Do not go to the page of the build you'd like to re-run and cook up a sendchange to try to re-create the change that caused it. Changes without revlinks trigger releases, which is not what you want.

Find the revision you want, find a builder page for the builder you want (preferably, but not necessarily, on the same master), and plug the revision, your name, and a comment into the "Force Build" form. Note that the YOU MUST specify the branch, so there's no null keys in the builds-running.js. Otherwise your build will not show up in self-serve or Treeherder.

Nightlies

How do I re-spin mozilla-central nightlies?

To build new nightlies

To build nightlies on all the platforms

Note: as of Jan 17, 2017 we build nightlies for Android and Linux platform builds on Taskcluster. As of June 21, 2017 we build nightlies for Macosx on Taskcluster. As of July 26, 2017, we build nightlies for Windows builds on Taskcluster. In order to retrigger these nightlies by hand, you need to use the taskcluster tools.

Login to taskcluster tools https://tools.taskcluster.net and goto tools

To retrigger nightlies for all desktop platforms (there is no hook for just Linux nightlies) https://tools.taskcluster.net/hooks/#project-releng/nightly-desktop%252fmozilla-central

To retrigger nightlies for Android https://tools.taskcluster.net/hooks/#project-releng/nightly-fennec%252fmozilla-central

To retrigger nightlies for Macosx https://tools.taskcluster.net/hooks/project-releng/nightly-desktop-osx%2Fmozilla-central

To retrigger nightlies for Windows (both win32 and win64) https://tools.taskcluster.net/hooks/project-releng/nightly-desktop-win%2Fmozilla-central

Select the green "trigger hook" button at the bottom of the page.

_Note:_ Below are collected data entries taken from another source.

Relaxed structures: InGaAs2

In InGaAs2, one As atom in 14 (next to 1 Ga and 3 In) was replaced by C, P or S. All runs used one cell of 28 atoms, in which the atoms and the lattice relaxed.

C substituting for As (next to 1 Ga and 3 In) in InGaAs2 (R3m), 1 in 14, relaxed in PBEsol (VASP):
{"group": "R3", "cell": {"a": 10.829, "c": 20.129}, "sites": [["As", "3a", 0, 0, 0.4949], ["As", "9b", 0.0453, 0.2315, 0.1587], ["As", "9b", 0.054, 0.2444, 0.6706], ["As", "9b", 0.1397, 0.7181, 0.0058], ["As", "9b", 0.1436, 0.7117, 0.4995], ["C", "3a", 0, 0, 0.0057], ["Ga", "3a", 0, 0, 0.1046], ["Ga", "9b", 0.0444, 0.2362, 0.7916], ["Ga", "9b", 0.1411, 0.7146, 0.127], ["In", "3a", 0, 0, 0.6241], ["In", "9b", 0.0508, 0.2374, 0.2892], ["In", "9b", 0.1695, 0.7062, 0.6312]]}

P substituting for As (next to 1 Ga and 3 In) in InGaAs2 (R3m), 1 in 14, relaxed in PBEsol (VASP):
{"group": "R3", "cell": {"a": 10.966, "c": 20.4}, "sites": [["As", "3a", 0, 0, 0.4953], ["As", "9b", 0.0473, 0.2369, 0.1613], ["As", "9b", 0.0486, 0.2393, 0.6718], ["As", "9b", 0.1427, 0.7156, 0.0057], ["As", "9b", 0.1433, 0.7137, 0.496], ["Ga", "3a", 0, 0, 0.1217], ["Ga", "9b", 0.047, 0.2379, 0.7917], ["Ga", "9b", 0.1424, 0.7142, 0.1257], ["In", "3a", 0, 0, 0.624], ["In", "9b", 0.0488, 0.2379, 0.2904], ["In", "9b", 0.1473, 0.7128, 0.6252], ["P", "3a", 0, 0, 0.0055]]}

S substituting for As (next to 1 Ga and 3 In) in InGaAs2 (R3m), 1 in 14, relaxed in PBEsol (VASP):
{"group": "R3", "cell": {"a": 11.002, "c": 20.453}, "sites": [["As", "3a", 0, 0, 0.4953], ["As", "9b", 0.0475, 0.2397, 0.6721], ["As", "9b", 0.0483, 0.2383, 0.1605], ["As", "9b", 0.1447, 0.7138, 0.4951], ["As", "9b", 0.1454, 0.7186, 0.0063], ["Ga", "3a", 0, 0, 0.126], ["Ga", "9b", 0.0478, 0.2387, 0.7922], ["Ga", "9b", 0.1421, 0.7129, 0.1266], ["In", "3a", 0, 0, 0.624], ["In", "9b", 0.0515, 0.2381, 0.2897], ["In", "9b", 0.1417, 0.714, 0.6237], ["S", "3a", 0, 0, 0.0058]]}
Relaxed structures: GaBAs2

Hydrostatic pressure was applied to GaBAs2. The atoms and the lattice relaxed at each pressure.

GaBAs2 (R3m), at 3 GPa, relaxed in PBE (GPAW):
{"group": "R3m", "cell": {"a": 3.69, "c": 18.5}, "sites": [["As", "3a", 0, 0, 0.1131], ["As", "3a", 0, 0, 0.6339], ["B", "3a", 0, 0, 0.0015], ["Ga", "3a", 0, 0, 0.5015]]}

GaBAs2 (R3m), at 6 GPa, relaxed in PBE (GPAW):
{"group": "R3m", "cell": {"a": 3.65, "c": 18.362}, "sites": [["As", "3a", 0, 0, 0.366], ["As", "3a", 0, 0, 0.8872], ["B", "3a", 0, 0, 0.9988], ["Ga", "3a", 0, 0, 0.4981]]}

GaBAs2 (R3m), at 12 GPa, relaxed in PBE (GPAW):
{"group": "R3m", "cell": {"a": 3.581, "c": 18.139}, "sites": [["As", "3a", 0, 0, 0.1123], ["As", "3a", 0, 0, 0.6341], ["B", "3a", 0, 0, 0.0007], ["Ga", "3a", 0, 0, 0.5028]]}
Relaxed structures: Cd2AlNbS6

Biaxial strain was applied to Cd2AlNbS6 in the (11-20) plane. Positive strain is tensile. Indices refer to the conventional cell of the ordered crystal (R3). The atoms and the rest of the lattice relaxed, so that the only stress is the imposed one.

Cd2AlNbS6 (R3), -0.75% biaxial strain in the (11-20) plane, relaxed in PBE (GPAW):
10
Lattice="-5.2915 3.5071 3.2162 -1.0661 7.0129 0.005 -5.2885 3.5029 -3.2068" pbc="T T T"
S -4.95 6.119 -2.334
S -8.407 6.851 -1.304
S -5.143 9.573 -1.175
Nb -1.779 2.132 -0.002
Cd -4.2 5.06 -0.002
Cd -6.867 8.261 0.024
Al -9.884 11.91 0.015
S -6.603 4.758 1.088
S -3.536 7.299 1.264
S -6.861 8.151 2.498

Cd2AlNbS6 (R3), +0.75% biaxial strain in the (11-20) plane, relaxed in PBE (GPAW):
10
Lattice="-5.3685 3.5561 3.1723 -1.0822 7.1189 -0.0047 -5.3713 3.5599 -3.1813" pbc="T T T"
S -5.055 6.236 -2.297
S -8.542 6.959 -1.3
S -5.207 9.716 -1.174
Nb -1.802 2.18 0.002
Cd -4.256 5.122 0.001
Cd -6.919 8.337 -0.024
Al -10.046 12.088 -0.015
S -6.715 4.847 1.059
S -3.61 7.431 1.224
S -6.958 8.257 2.455

Cd2AlNbS6 (R3), +1.5% biaxial strain in the (11-20) plane, relaxed in PBE (GPAW):
10
Lattice="-5.4074 3.5812 3.1521 -1.0903 7.1719 -0.0082 -5.4124 3.5877 -3.1677" pbc="T T T"
S -5.108 6.294 -2.276
S -8.609 7.013 -1.298
S -5.239 9.786 -1.171
Nb -1.815 2.204 0.005
Cd -4.283 5.154 0.003
Cd -6.948 8.377 -0.047
Al -10.127 12.177 -0.027
S -6.771 4.892 1.047
S -3.646 7.498 1.208
S -7.006 8.31 2.436

Cd2AlNbS6 (R3), +1.5% biaxial strain in the (11-20) plane, other dimensions held, relaxed in PBE (GPAW):
10
Lattice="-5.4099 3.5845 3.194 -1.0903 7.1719 0 -5.4099 3.5845 -3.194" pbc="T T T"
S -5.11 6.291 -2.297
S -8.596 7.009 -1.303
S -5.241 9.78 -1.169
Nb -1.817 2.198 0.005
Cd -4.282 5.155 0.008
Cd -6.947 8.371 -0.02
Al -10.126 12.183 -0.003
S -6.773 4.902 1.076
S -3.649 7.503 1.233
S -7.008 8.311 2.47

Relaxed crystal structures

AgAc2O4 (I4/mmm), relaxed in r2SCAN+rVV10:
{"group": "I4/mmm", "cell": {"a": 4.056, "c": 13.627}, "sites": [["Ac", "4e", 0, 0, 0.3615], ["Ag", "2a", 0, 0, 0], ["O", "4c", 0, 0.5, 0], ["O", "4e", 0, 0, 0.1886]]}

Ba2ReO4 (I4/mmm), relaxed in r2SCAN+rVV10:
{"group": "I4/mmm", "cell": {"a": 4.009, "c": 13.392}, "sites": [["Ba", "4e", 0, 0, 0.3532], ["Re", "2a", 0, 0, 0], ["O", "4c", 0, 0.5, 0], ["O", "4e", 0, 0, 0.1542]]}

Relaxed structures: Si7C2Ge5

In Si7C2Ge5, one Ge atom in 15 (site 4 of 5) was replaced by As or Bi. All runs used one cell of 42 atoms, in which the atoms and the lattice relaxed.

Si7C2Ge5 (R3m), relaxed in PBE (GPAW):
{"group": "R3m", "cell": {"a": 3.738, "c": 64.6}, "sites": [["C", "3a", 0, 0, 0.0397], ["C", "3a", 0, 0, 0.7443], ["Ge", "3a", 0, 0, 0.1746], ["Ge", "3a", 0, 0, 0.3289], ["Ge", "3a", 0, 0, 0.4566], ["Ge", "3a", 0, 0, 0.6109], ["Ge", "3a", 0, 0, 0.8928], ["Si", "3a", 0, 0, 0.0102], ["Si", "3a", 0, 0, 0.1373], ["Si", "3a", 0, 0, 0.2918], ["Si", "3a", 0, 0, 0.4193], ["Si", "3a", 0, 0, 0.5736], ["Si", "3a", 0, 0, 0.7151], ["Si", "3a", 0, 0, 0.8555]]}

As substituting for Ge (site 4 of 5) in Si7C2Ge5 (R3m), 1 in 15, relaxed in PBE (GPAW) (doubtful: the cells may differ in a second way, such as a distortion that only some of them made, so their differences needn't come from the stated change):
42
Lattice="0.0004 -6.552 0.0001 -5.6748 3.2764 -0.0001 1.8912 -1.0919 -21.4644" pbc="T T T"
Si -3.781 2.183 -20.889
Si -0.002 -4.369 -20.777
Si -1.892 -1.09 -20.777
C -3.775 2.179 -19.013
C -0.007 -4.372 -18.869
C -1.892 -1.083 -18.869
Si -1.93 -3.308 -18.324
Si 0.027 -0.016 -18.323
Si -3.775 0.05 -18.324
C -2.138 -3.419 -16.479
C 0.243 -0.14 -16.481
C -3.783 0.285 -16.479
Si -3.784 -2.608 -15.935
Si 0.367 -1.971 -15.935
Si -2.264 1.307 -15.932
Ge -3.784 -2.224 -13.553
Ge 0.034 -2.163 -13.553
Ge -1.927 1.112 -13.551
Si 0 -4.367 -12.722
Si -1.893 -1.092 -12.722
Si -3.784 2.185 -12.594
Ge 0 -4.366 -10.293
Ge -1.893 -1.093 -10.293
As -3.782 2.183 -10.136
Si -1.86 -3.258 -9.286
Si -3.783 -0.036 -9.286
Si -0.031 0.018 -9.295
Ge -1.889 -3.275 -6.87
Ge -3.783 -0.002 -6.87
Ge -0.001 0.001 -6.883
Si -3.786 -2.187 -5.987
Si 0.001 -2.18 -5.987
Si -1.888 1.09 -5.987
Ge -3.789 -2.189 -3.571
Ge 0.001 -2.176 -3.571
Ge -1.884 1.088 -3.571
Si 0.001 -4.356 -2.679
Si -1.901 -1.098 -2.679
Si -3.772 2.178 -2.682
Ge 0 -4.347 -0.273
Ge -1.909 -1.102 -0.273
Ge -3.765 2.173 -0.279

Bi substituting for Ge (site 4 of 5) in Si7C2Ge5 (R3m), 1 in 15, relaxed in PBE (GPAW):
42
Lattice="0 -6.505 -0.0002 -5.6335 3.2525 0.0004 1.8789 -1.0848 -21.6873" pbc="T T T"
Si 0.004 -4.336 -21.02
Si -1.877 -1.088 -21.019
Si -3.757 2.169 -21.021
C 0.008 -4.333 -19.114
C -1.877 -1.093 -19.114
C -3.761 2.171 -19.116
Si -1.881 -3.248 -18.566
Si -3.761 0 -18.566
Si 0.012 -0.007 -18.566
C -1.872 -3.251 -16.674
C -3.754 -0.006 -16.674
C -0.004 0.002 -16.674
Si -0.023 -2.183 -16.188
Si -3.755 -2.141 -16.188
Si -1.853 1.07 -16.189
Ge -0.05 -2.198 -13.765
Ge -3.755 -2.11 -13.765
Ge -1.826 1.054 -13.766
Si -3.755 2.168 -13.075
Si 0.001 -4.337 -12.789
Si -1.877 -1.084 -12.789
Ge 0 -4.337 -10.351
Ge -1.877 -1.084 -10.351
Bi -3.755 2.168 -10.398
Si -1.724 -3.164 -9.288
Si -3.755 -0.177 -9.288
Si -0.153 0.088 -9.288
Ge -1.87 -3.248 -6.885
Ge -3.755 -0.009 -6.885
Ge -0.007 0.004 -6.885
Si -3.755 -2.174 -5.983
Si 0.005 -2.166 -5.983
Si -1.882 1.087 -5.983
Ge -3.756 -2.175 -3.569
Ge 0.006 -2.165 -3.569
Ge -1.884 1.087 -3.569
Si 0 -4.337 -2.67
Si -1.878 -1.084 -2.67
Si -3.755 2.168 -2.652
Ge 0 -4.336 -0.269
Ge -1.878 -1.084 -0.268
Ge -3.755 2.168 -0.253

Relaxed structures: LaY5Bi6

In LaY5Bi6, every La atom was replaced by Gd or Lu. Each began in the structure of LaY5Bi6, and the atoms and the lattice relaxed within its symmetry.

LuY5Bi6 (C2/m), relaxed in PBEsol (VASP):
{"group": "C2/m", "cell": {"a": 7.616, "b": 13.192, "c": 7.623, "beta": 109.47}, "sites": [["Bi", "4i", 0.2469, 0, 0.7507], ["Bi", "8j", 0.2475, 0.1652, 0.2476], ["Lu", "2a", 0, 0, 0], ["Y", "2d", 0, 0.5, 0.5], ["Y", "4g", 0, 0.3339, 0], ["Y", "4h", 0, 0.1683, 0.5]]}

Relaxed structures from a DFT study of TaCl5 adsorbed on bare Cu(111)

They can include metastable forms and reference structures, such as a clean host or a free molecule. Learned potentials proposed many of the starting structures, and made any amorphous part.

A slab (5 Cl, 64 Cu and 1 Ta atoms), relaxed in rev-vdW-DF2 with the first 32 atoms held:
70
Lattice="10.204 0 0 -5.102 8.8369 0 0 0 27.3591" pbc="T T F"
Cu 0 1.473 5.066
Cu 2.551 1.473 5.066
Cu 5.102 1.473 5.066
Cu 7.653 1.473 5.066
Cu -1.276 3.682 5.066
Cu 1.276 3.682 5.066
Cu 3.826 3.682 5.066
Cu 6.378 3.682 5.066
Cu -2.551 5.891 5.066
Cu 0 5.891 5.066
Cu 2.551 5.891 5.066
Cu 5.102 5.891 5.066
Cu -3.826 8.1 5.066
Cu -1.276 8.1 5.066
Cu 1.276 8.1 5.066
Cu 3.826 8.1 5.066
Cu 1.276 0.737 7.15
Cu 3.826 0.737 7.15
Cu 6.378 0.737 7.15
Cu 8.928 0.737 7.15
Cu 0 2.946 7.15
Cu 2.551 2.946 7.15
Cu 5.102 2.946 7.15
Cu 7.653 2.946 7.15
Cu -1.276 5.155 7.15
Cu 1.276 5.155 7.15
Cu 3.826 5.155 7.15
Cu 6.378 5.155 7.15
Cu -2.551 7.364 7.15
Cu 0 7.364 7.15
Cu 2.552 7.364 7.15
Cu 5.102 7.364 7.15
Cu 2.515 0.022 9.202
Cu 5.087 0.009 9.23
Cu 7.605 0.007 9.23
Cu 10.165 0.022 9.195
Cu 1.239 2.245 9.236
Cu 3.795 2.227 9.205
Cu 6.349 2.233 9.205
Cu 8.887 2.239 9.226
Cu -0.033 4.407 9.226
Cu 2.507 4.433 9.218
Cu 5.074 4.441 9.201
Cu 3.798 6.648 9.201
Cu 6.363 6.641 9.231
Cu -1.323 6.651 9.2
Cu 1.248 6.658 9.202
Cu -2.567 4.449 9.265
Cu 7.587 1.478 11.243
Cu 3.808 3.703 11.249
Cu -0.056 5.901 11.17
Cu 2.541 5.928 11.233
Cu -1.333 8.16 11.233
Cu -0.044 1.48 11.252
Cu 2.511 1.502 11.258
Cu 5.058 1.508 11.264
Cu 6.313 3.702 11.252
Cu 5.057 5.917 11.253
Cu 3.788 8.128 11.26
Cu -3.886 8.155 11.251
Cu -1.327 3.692 11.381
Cu 1.249 3.719 11.362
Cu -2.594 5.949 11.378
Cu 1.219 8.105 11.374
Cl 1.697 4.166 13.725
Ta -0.389 5.38 13.701
Cl 0.787 7.53 13.719
Cl -1.524 3.272 13.776
Cl -2.537 6.461 13.75
Cl -0.288 5.521 16.023

A slab (5 Cl, 64 Cu and 1 Ta atoms), relaxed in vdW-DF2 with the first 32 atoms held:
70
Lattice="10.6168 0 0 -5.3084 9.1944 0 0 0 28.4661" pbc="T T F"
Cu 0 1.533 5.271
Cu 2.655 1.533 5.271
Cu 5.308 1.533 5.271
Cu 7.963 1.533 5.271
Cu -1.327 3.831 5.271
Cu 1.327 3.831 5.271
Cu 3.981 3.831 5.271
Cu 6.636 3.831 5.271
Cu -2.655 6.13 5.271
Cu 0 6.13 5.271
Cu 2.655 6.13 5.271
Cu 5.308 6.13 5.271
Cu -3.981 8.428 5.271
Cu -1.327 8.428 5.271
Cu 1.327 8.428 5.271
Cu 3.981 8.428 5.271
Cu 1.327 0.766 7.439
Cu 3.981 0.766 7.439
Cu 6.636 0.766 7.439
Cu 9.289 0.766 7.439
Cu 0 3.065 7.439
Cu 2.655 3.065 7.439
Cu 5.308 3.065 7.439
Cu 7.963 3.065 7.439
Cu -1.327 5.363 7.439
Cu 1.327 5.363 7.439
Cu 3.981 5.363 7.439
Cu 6.636 5.363 7.439
Cu -2.655 7.662 7.439
Cu 0 7.662 7.439
Cu 2.655 7.662 7.439
Cu 5.308 7.662 7.439
Cu 2.63 0.013 9.589
Cu 5.284 0.013 9.593
Cu 7.936 0.014 9.591
Cu 10.591 0.015 9.582
Cu 1.302 2.31 9.584
Cu 3.956 2.312 9.584
Cu 6.61 2.312 9.585
Cu 9.267 2.313 9.585
Cu -0.025 4.609 9.583
Cu 2.63 4.611 9.586
Cu 5.284 4.611 9.587
Cu 7.939 4.61 9.587
Cu -1.355 6.912 9.583
Cu 1.307 6.913 9.587
Cu 3.956 6.909 9.59
Cu 6.608 6.911 9.584
Cu -0.026 1.546 11.741
Cu 2.628 1.547 11.739
Cu 5.281 1.552 11.735
Cu 7.941 1.554 11.73
Cu -1.352 3.846 11.74
Cu 1.304 3.837 11.728
Cu 3.96 3.841 11.736
Cu 6.609 3.845 11.743
Cu -2.688 6.142 11.726
Cu -0.022 6.149 11.716
Cu 2.631 6.139 11.74
Cu 5.282 6.143 11.742
Cu -4.014 8.443 11.736
Cu -1.36 8.441 11.743
Cu 1.303 8.443 11.749
Cu 3.962 8.443 11.736
Cl 1.486 8.73 14.954
Cl -0.906 4.795 15.095
Cl 2.275 5.568 15.086
Cl -1.687 7.974 15.065
Ta 0.295 6.776 15.579
Cl 0.321 6.839 17.862

The free adsorbate (5 Cl and 1 Ta atoms), relaxed in rev-vdW-DF2:
6
pbc="F F F"
Ta 0 -0.001 0.001
Cl 2.226 0.384 -0.292
Cl -1.485 0.702 -1.577
Cl -0.741 -1.083 1.864
Cl -0.206 2.04 1.104
Cl 0.206 -2.042 -1.1

The free adsorbate (5 Cl and 1 Ta atoms), relaxed in vdW-DF2:
6
pbc="F F F"
Ta 0 0 0
Cl 2.264 0.387 -0.294
Cl -1.512 0.713 -1.601
Cl -0.752 -1.1 1.895
Cl -0.211 2.075 1.121
Cl 0.21 -2.075 -1.122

If you get an error about scopes, you might have to create a client id for this hook See https://tools.taskcluster.net/auth/clients/ for an example and use "mozilla-ldap/kmoir@mozilla.com/" in the "Client ids beginning with page"

Where are nightly and dependant artifacts stored?

With the move to taskcluster, build artifacts are no longer stored on archive.mozilla.org. Instead, they can be downloaded in two ways:

1. Treeherder. With buildbot, the build + signing + repackaging of Firefox into the correct format for that platform was a single job, the nightly build. With the move to taskcluster, the installable artifacts are created in different job names. For Android and Linux, they are in the Ns (nightly signing) job. For Mac and Windows, they are in the Nr (nightly repackage) job. Here is a filter for mozilla-central that will display the job names you need to download the artifacts.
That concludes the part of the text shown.